What to work on:
1. How much was the Series charged for DIFSC's services for the six months ended June 30, 2017, according to the passage on transfer agent fees?
2. Which three parties, counting the Series itself, are named in the passage on transfer agent fees as providing or receiving services?

*** Opening of Text passage ***

DIFSC is also the transfer agent and dividend disbursing agent of the Series. For these services, DIFSC’s fees are calculated daily and paid monthly at the annual rate of 0.0075% of the Series’ average daily net assets. This amount is included on the “Statement of operations” under “ Dividend disbursing and transfer agent fees and expenses. ”For the six months ended June 30, 2017, the Series was charged $30,163 for these services. Pursuant to a sub-transfer agency agreement between DIFSC and BNY Mellon Investment Servicing (US) Inc. (BNYMIS), BNYMIS provides certain sub-transfer agency services to the Series. Sub-transfer agency fees are paid by the Series and are also included on the “Statement of operations” under “Dividend disbursing and transfer agent fees and expenses.”

*** Close of Text passage ***
*** Opening of Data below ***

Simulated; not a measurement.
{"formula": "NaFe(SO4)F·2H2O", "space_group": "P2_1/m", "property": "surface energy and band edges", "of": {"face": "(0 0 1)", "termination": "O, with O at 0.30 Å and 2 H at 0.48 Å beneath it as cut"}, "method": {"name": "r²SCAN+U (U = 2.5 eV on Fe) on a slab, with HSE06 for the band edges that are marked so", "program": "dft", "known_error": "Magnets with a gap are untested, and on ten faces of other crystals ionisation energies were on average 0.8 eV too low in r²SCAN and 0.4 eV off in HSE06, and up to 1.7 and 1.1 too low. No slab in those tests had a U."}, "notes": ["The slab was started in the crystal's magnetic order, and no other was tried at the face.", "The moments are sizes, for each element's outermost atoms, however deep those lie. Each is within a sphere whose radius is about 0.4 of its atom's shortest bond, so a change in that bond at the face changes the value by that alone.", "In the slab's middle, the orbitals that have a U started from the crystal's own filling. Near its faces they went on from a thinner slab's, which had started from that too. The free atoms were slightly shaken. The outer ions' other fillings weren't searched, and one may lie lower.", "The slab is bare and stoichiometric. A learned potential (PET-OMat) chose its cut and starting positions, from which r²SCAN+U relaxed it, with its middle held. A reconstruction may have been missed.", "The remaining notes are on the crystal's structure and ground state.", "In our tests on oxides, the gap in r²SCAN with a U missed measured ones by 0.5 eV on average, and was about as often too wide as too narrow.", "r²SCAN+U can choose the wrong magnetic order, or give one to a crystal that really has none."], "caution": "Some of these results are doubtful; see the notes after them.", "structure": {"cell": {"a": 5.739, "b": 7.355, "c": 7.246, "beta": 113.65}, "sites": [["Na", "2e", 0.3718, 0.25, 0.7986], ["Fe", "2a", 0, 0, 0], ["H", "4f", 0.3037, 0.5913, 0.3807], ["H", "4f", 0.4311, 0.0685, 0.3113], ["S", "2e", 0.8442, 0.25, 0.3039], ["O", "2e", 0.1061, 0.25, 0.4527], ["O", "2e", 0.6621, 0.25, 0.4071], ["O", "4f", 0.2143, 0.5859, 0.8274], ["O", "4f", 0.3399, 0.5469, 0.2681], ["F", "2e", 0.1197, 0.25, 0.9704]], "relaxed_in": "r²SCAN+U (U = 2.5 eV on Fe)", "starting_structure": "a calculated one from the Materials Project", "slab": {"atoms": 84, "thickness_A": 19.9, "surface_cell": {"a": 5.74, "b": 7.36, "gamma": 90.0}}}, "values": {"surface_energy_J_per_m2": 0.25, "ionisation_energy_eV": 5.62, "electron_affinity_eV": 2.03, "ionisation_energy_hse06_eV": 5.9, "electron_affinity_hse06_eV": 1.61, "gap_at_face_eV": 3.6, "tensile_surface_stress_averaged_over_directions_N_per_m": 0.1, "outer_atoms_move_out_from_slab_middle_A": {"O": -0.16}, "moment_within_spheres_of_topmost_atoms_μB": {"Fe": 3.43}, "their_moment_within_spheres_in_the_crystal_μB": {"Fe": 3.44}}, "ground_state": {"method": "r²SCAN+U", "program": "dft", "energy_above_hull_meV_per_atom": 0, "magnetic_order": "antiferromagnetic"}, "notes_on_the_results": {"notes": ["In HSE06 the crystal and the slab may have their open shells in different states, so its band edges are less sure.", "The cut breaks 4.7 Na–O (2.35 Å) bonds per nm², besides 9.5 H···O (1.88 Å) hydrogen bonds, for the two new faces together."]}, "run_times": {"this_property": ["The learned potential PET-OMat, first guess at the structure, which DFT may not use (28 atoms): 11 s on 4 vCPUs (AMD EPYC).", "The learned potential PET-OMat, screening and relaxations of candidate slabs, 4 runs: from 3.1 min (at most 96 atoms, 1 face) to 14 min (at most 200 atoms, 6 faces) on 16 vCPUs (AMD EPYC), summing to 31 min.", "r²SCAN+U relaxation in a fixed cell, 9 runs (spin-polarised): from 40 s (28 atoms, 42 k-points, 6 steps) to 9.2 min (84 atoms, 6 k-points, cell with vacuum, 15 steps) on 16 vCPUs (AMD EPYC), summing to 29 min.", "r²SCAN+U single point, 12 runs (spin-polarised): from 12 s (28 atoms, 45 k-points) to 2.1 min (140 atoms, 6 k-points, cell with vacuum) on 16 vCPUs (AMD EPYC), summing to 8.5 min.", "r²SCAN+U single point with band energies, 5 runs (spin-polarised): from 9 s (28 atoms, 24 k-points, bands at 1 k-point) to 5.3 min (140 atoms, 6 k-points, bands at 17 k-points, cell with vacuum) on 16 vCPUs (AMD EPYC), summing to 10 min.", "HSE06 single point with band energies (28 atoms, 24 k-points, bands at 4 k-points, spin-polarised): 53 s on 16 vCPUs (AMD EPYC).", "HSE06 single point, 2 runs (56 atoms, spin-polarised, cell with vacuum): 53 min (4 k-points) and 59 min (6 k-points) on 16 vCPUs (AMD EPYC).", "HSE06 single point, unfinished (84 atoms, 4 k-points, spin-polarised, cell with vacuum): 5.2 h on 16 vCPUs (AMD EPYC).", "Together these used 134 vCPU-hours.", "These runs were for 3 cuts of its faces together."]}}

*** Close of Data below ***

Task-by-task outputs:
1. $30,163

2. The Series, DIFSC, and BNY Mellon Investment Servicing (US) Inc. (BNYMIS)